» **TO DO**: According to the recipe for Aloo Rassedaar Vratwale, which ingredient is whisked with yogurt until smooth?

» **EXCERPTED TEXT**:
= = =
Why is it that when you are stuck at “what should we cook today” the answer is always “make some aloo!” Potatoes are like this…extremely popular and have multipurpose usage.

And did you always think that eating a potato will make you fat?
Well, don’t – it is a surprising source of vitamin C and provides useful amounts of starch, thiamine and niacin and around a hundred grams will provide about eighty calories.
Little did you know!

 

Prep Time : 26-30 minutes

Cook time : 26-30 minutes

Serve : 4

Level Of Cooking : Moderate

Taste : Mild

Ingredients for Aloo Rassedaar Vratwale Recipe

  • Potatoes 4-5 large

  • Yogurt 1 cup

  • Ginger 2 inch piece

  • Green chillies 2-3

  • Fresh coriander leaves a few

  • Peanuts 1/4 cup

  • Water chestnut flour (shingare ka atta) 1 tablespoon

  • Ghee 2 tablespoons

  • Cumin seeds 1 teaspoon

  • Bay leaf 1

  • Rock salt (sendha namak) to taste

  • Coconut milk 1/2 cup

Method

Step 1

Peel, wash and cut potatoes into one and a half inch sized cubes. Remove skin and boil peanuts in sufficient boiling water till done. Drain and keep aside. Peel, wash and roughly chop ginger.

Step 2

Remove stems, wash and roughly chop green chillies. Clean, wash and finely chop coriander leaves. Whisk yogurt with water chestnut flour till smooth and keep aside. Combine ginger and green chillies and grind to a paste using little water.

Step 3

Heat ghee in a thick-bottomed pan, add cumin seeds and bay leaf, when they begin to change colour add potatoes and sauté for a minute. Add the ground paste and rock salt and continue to sauté for a minute.
= = =
» **DATASET CONTENT**:

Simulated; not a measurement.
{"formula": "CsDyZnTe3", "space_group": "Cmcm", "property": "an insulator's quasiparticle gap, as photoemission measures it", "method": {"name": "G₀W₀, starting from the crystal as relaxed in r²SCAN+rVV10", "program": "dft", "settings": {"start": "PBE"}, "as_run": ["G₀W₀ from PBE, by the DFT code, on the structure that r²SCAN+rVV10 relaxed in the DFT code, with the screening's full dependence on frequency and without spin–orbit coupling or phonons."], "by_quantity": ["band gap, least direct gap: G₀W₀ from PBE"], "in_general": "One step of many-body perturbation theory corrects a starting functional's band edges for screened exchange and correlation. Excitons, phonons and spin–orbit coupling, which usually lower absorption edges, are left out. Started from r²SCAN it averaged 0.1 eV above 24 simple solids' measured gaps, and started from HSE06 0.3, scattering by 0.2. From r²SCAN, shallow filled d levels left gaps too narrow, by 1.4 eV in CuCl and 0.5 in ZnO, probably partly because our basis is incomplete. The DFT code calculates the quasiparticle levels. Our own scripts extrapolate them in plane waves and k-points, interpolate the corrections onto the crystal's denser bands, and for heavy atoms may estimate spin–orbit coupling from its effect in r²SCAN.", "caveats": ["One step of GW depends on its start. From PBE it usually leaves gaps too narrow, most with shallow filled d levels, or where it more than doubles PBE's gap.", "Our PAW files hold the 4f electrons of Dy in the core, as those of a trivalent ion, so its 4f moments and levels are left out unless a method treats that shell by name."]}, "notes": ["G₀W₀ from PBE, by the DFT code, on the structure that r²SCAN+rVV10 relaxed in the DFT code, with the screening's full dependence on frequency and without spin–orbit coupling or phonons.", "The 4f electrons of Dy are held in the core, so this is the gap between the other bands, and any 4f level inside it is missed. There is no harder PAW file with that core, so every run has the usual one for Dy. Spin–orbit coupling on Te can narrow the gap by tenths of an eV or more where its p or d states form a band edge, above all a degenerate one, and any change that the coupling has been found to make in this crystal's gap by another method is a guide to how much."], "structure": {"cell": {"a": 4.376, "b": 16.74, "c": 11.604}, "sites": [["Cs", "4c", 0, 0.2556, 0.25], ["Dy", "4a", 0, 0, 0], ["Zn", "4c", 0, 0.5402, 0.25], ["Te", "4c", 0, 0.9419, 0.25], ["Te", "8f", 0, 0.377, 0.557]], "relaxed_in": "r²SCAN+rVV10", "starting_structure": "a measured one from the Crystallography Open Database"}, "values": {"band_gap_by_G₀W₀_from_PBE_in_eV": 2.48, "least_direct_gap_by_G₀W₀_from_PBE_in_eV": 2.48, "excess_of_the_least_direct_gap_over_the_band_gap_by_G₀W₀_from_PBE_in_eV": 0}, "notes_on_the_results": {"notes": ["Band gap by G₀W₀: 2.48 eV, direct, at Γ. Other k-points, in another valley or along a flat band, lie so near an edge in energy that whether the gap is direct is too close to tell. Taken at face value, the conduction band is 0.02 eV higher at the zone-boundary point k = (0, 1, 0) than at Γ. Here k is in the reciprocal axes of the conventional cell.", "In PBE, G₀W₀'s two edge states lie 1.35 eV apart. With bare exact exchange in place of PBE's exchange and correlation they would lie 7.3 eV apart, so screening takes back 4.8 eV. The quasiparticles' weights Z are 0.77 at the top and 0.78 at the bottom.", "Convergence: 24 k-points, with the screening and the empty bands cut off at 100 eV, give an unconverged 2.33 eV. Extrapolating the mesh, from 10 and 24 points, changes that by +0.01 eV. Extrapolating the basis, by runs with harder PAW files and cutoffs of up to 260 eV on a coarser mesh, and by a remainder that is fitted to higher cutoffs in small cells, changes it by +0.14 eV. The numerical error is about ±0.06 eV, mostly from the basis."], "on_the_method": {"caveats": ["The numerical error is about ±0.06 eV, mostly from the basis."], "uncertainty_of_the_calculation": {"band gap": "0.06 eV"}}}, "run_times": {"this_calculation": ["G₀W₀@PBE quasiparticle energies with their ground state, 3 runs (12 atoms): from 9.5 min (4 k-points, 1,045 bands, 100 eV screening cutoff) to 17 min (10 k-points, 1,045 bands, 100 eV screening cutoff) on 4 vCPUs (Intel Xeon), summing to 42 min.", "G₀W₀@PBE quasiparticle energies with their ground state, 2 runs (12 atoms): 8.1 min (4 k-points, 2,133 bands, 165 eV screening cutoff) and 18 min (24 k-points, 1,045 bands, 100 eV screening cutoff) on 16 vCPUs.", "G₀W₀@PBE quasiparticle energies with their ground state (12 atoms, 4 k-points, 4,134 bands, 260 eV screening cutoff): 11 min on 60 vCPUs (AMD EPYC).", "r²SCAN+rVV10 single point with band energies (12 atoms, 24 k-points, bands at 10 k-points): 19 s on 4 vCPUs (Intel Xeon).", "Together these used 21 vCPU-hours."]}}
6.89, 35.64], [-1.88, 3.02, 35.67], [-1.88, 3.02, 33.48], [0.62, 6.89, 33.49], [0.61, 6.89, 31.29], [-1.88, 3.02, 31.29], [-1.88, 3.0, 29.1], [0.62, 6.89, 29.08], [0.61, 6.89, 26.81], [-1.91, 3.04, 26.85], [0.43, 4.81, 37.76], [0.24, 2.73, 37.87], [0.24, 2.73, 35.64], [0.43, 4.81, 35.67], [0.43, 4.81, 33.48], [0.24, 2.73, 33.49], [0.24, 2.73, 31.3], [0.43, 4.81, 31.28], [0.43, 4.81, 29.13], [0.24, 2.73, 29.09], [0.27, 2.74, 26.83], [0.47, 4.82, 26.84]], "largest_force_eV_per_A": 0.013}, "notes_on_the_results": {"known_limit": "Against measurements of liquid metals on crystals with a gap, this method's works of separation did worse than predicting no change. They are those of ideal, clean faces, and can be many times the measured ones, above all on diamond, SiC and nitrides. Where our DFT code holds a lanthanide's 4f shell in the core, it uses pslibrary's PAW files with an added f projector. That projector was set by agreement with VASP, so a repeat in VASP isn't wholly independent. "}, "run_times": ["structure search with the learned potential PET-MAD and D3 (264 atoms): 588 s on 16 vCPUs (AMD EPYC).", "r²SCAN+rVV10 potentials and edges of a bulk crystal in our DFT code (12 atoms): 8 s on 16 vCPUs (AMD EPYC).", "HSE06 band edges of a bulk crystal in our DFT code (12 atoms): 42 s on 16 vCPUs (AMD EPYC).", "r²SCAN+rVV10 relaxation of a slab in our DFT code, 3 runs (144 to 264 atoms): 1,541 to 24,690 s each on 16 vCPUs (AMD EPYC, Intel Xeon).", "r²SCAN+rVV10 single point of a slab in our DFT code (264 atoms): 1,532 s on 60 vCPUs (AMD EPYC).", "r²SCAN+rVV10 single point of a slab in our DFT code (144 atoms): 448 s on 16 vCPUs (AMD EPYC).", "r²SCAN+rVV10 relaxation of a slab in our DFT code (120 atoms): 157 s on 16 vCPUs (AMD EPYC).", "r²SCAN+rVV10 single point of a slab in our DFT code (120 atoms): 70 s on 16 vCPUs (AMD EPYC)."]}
= = =
» **EXPECTED ANSWER**: Water chestnut flour (shingare ka atta).